Formal Verification Types in TypeScript

Formal verification aims to mathematically prove the correctness of code. This challenge asks you to create a system of TypeScript types that allow you to express and enforce certain invariants and preconditions/postconditions on functions, essentially creating a basic form of formal verification within the TypeScript type system. This is useful for catching errors at compile time rather than runtime, improving code reliability.

Problem Description

You need to design and implement a system of TypeScript types that allows you to define and enforce simple preconditions and postconditions on functions. The core of this system will involve creating custom types that represent these conditions and then using them to annotate functions.

Specifically, you need to create the following:

1. Precondition<T, Condition>: A type that takes a type T (the function's argument type) and a Condition type (representing the precondition). When applied to a function, it should ensure that the function's argument satisfies the Condition.

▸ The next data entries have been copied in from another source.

Within GGA-PBEsol, a neutral Se-on-S antisite (site 2 of 4) in a sheet of Hf3S4Se2 (27-atom cell, from the pure elements) (remark: doubtful: it includes the strain energy of another functional's geometry) is found to have a formation energy of 0.5 eV.
Within GGA-PBEsol, the (11-20) face of TiS (space group P-6m2) (8.1 Å film) is found to have a WF of 3.7 eV.
Within GGA-PBEsol, Cd4ZnHgTe6 (space group Pm) is found to have an electron effective mass m* of 0.04 m₀.
Within GGA-PBEsol, the (110) face of Ti2RuAl (space group P4/mmm) (4.4 Å film) is found to have a WF of 4.6 eV.
A sheet of 1T-TiSe2 (space group P-3m1) (4 layers) was studied in LDA (VWN), where its theoretical Eg equals 0.0 eV. As measured, TiSe2 (normal phase, 3 trilayers, P-3m1) has a band gap of 0.04 eV (few layers, film, 3 layers, 300 K, ARPES lineshape fitting).
Within r²SCAN, MgCd4HgS6 (space group Cm) is found to have an electron effective mass m* of 0.16 m₀.
Ga_Sn in ordered Sn0.125Si0.875 (space group R3) (1 in 4) was studied in r²SCAN, where its substitutional energy equals -0.2 eV.
Within HSEsol, the (11-20) face of alpha-GeTe (space group R3m) (4.2 Å film) is found to have a theoretical Eg of 0.8 eV. Experimentally, bulk GeTe (distorted rock salt, R3m) has a band gap of 0.6 eV.
Within B3LYP, neutral V_In in InSb (space group P3m1) (36-atom cell) (remark: doubtful) is found to have a total spin magnetic moment of the cell of 1 Bohr magnetons.
The (11-20) face of TiSiC2 (space group P3m1) (6.5 Å film) was studied in DFT-LDA, where its ionization energy equals 4.5 eV.
Within HSE06@PBE, the (11-20) surface of NaTaN2 (space group R-3m) (4.7 Å film) is found to have a CBM depth below vacuum of 2.6 eV.
Within r²SCAN, neutral H_i in NaHF2 (space group I4/mcm) (32-atom cell, from the pure elements) is found to have a formation energy of 5.3 eV.
ZnS (space group R3m) was studied in vdW-DF2, where its theoretical maximum bandgap in the neighbourhood of the Fermi energy equals 2.390 eV and its theoretical occupied-unoccupied gap equals 2.390 eV. In the lab, ZnS (β (cubic)) shows a band gap of 3.6 eV (direct).
In5GaAl4P4As6 (space group Pm) was studied in GGA-PBEsol, where its formation energy equals -0.3 eV per atom.
The (001) face of ZrPtSi (space group Pnma) (18.8 Å film) was studied in PET-OMAD-S (machine-learned potential), where its surface energy σ equals 2.4 J/m².
Within HSE06@PBE, the (010) face of diaspore (HAlO2) (space group Pnma) (7.1 Å film) is found to have a CBM depth below vacuum of 2.2 eV.
Within rigid-ion Morse (force field), ZrSi2O6 (space group C222) is found to have a mean atomic volume of 18 Å³ per atom.
The (110) face of SnSi2 (space group I4/mmm) (11.8 Å film) was studied in GGA-PBEsol, where its surface energy σ equals 0.7 J/m².
Within r2SCAN+D3(BJ), a two-dimensional structure of ordered Sn0.5Ge0.5S2 (space group I41/a) (2 layers) is found to have an ionization energy of 6.1 eV.
A (110) slab of NiZn (about 12 Å thick, with Li for the outermost Zn) was studied in GGA-PBE (remark: doubtful), where its DOS near EF (about ±0.2 eV) equals 0.504 states/eV per atom.
ordered Hf0.5Zr0.5Cl4 (space group P2) was studied in PBE+D3(BJ), where its VRH shear modulus G equals 6.49 GPa, its isotropic Young's modulus in the Voigt–Reuss–Hill (VRH) scheme equals 16.40 GPa, its maximum phonon frequency at Γ (simulation cell) equals 392.5 cm⁻¹ and its mixing enthalpy with respect to P2/c HfCl4 and P2/c ZrCl4 equals -0.106 meV per atom.
Neutral V_Pt in PtNi2 (space group Immm) (27-atom cell) was studied in GGA-PBEsol, where its DOS near EF (about ±0.4 eV) equals 1.439 states/eV per atom, its spin polarization P close to the Fermi level equals -54.85 %, its total spin magnetic moment of the cell equals 16.24 Bohr magnetons and its largest local magnetic moment (spin contribution) equals 0.803 Bohr magnetons.
Within PET-OMat-S (machine-learned potential), ordered Zn0.4Cd0.6S0.2Se0.4Te0.4 (space group Cm) is found to have a mean atomic volume of 29 Å³ per atom.
The (110) face of chalcopyrite AgGaSe2 (8.4 Å film) was studied in r²SCAN, where its CBM depth below vacuum equals 4.1 eV.
A neutral C vacancy (next to 1 Si and 3 Ta) in TaSiC2 (space group P63mc) (32-atom cell, from the pure elements) was studied in GGA-PBE, where its formation energy equals 1.0 eV.
Within GGA-PBEsol, a (110) slab of Fe3Ni2 (about 8 Å thick ({321} on the underlying cubic axes), with Mn for the outermost Fe) is found to have a DOS near EF (about ±0.2 eV) of 1.048 states/eV per atom, a spin polarization P close to the Fermi level of -57.95 % and a largest local magnetic moment (spin contribution) of 3.346 Bohr magnetons.
Mn2V2O7 (space group C2/m) was studied in DFT-LDA, where its minimum atomic pair distance r_min equals 1.723 Å.
Within DFT-LDA, neutral V_Ni in Cu7Ni (space group Fm-3m) (32-atom cell, Ni-rich) (remark: doubtful: it includes the strain energy of another functional's geometry) is found to have a formation energy of 1.5 eV.
Within GGA-PBE, the (001) face of MgTe (space group Fm-3m) (17.9 Å film) is found to have a CBM depth below vacuum of 4.4 eV.
Within GGA-PBEsol, the (010) face of TiNbB2 (space group Amm2) (8.2 Å film) is found to have a DOS near EF (about ±0.2 eV) of 0.719 states/eV per atom.
A two-dimensional structure of rhombohedral Sb2Te3 (space group R-3m) (3 layers) was studied in PBE+D3(BJ), where its energy of cleavage equals 0.5 J/m².
The (11-20) face of SnSi2Ge3 (space group P3m1) (6.2 Å film, hydrogen-capped) was studied in GGA-PBE, where its CBM depth below vacuum equals 3.4 eV.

2. Postcondition<T, R, Condition>: A type that takes a type T (the function's argument type), a type R (the function's return type), and a Condition type (representing the postcondition). When applied to a function, it should ensure that the function's return value satisfies the Condition.

3. Condition: This is an interface that defines the structure for representing preconditions and postconditions. For simplicity, start with a single type of condition: a type that checks if a value is greater than or equal to a given number. Define GreaterThanOrEqual<T, N> as a condition type where T is the type of the value being checked and N is the number to compare against.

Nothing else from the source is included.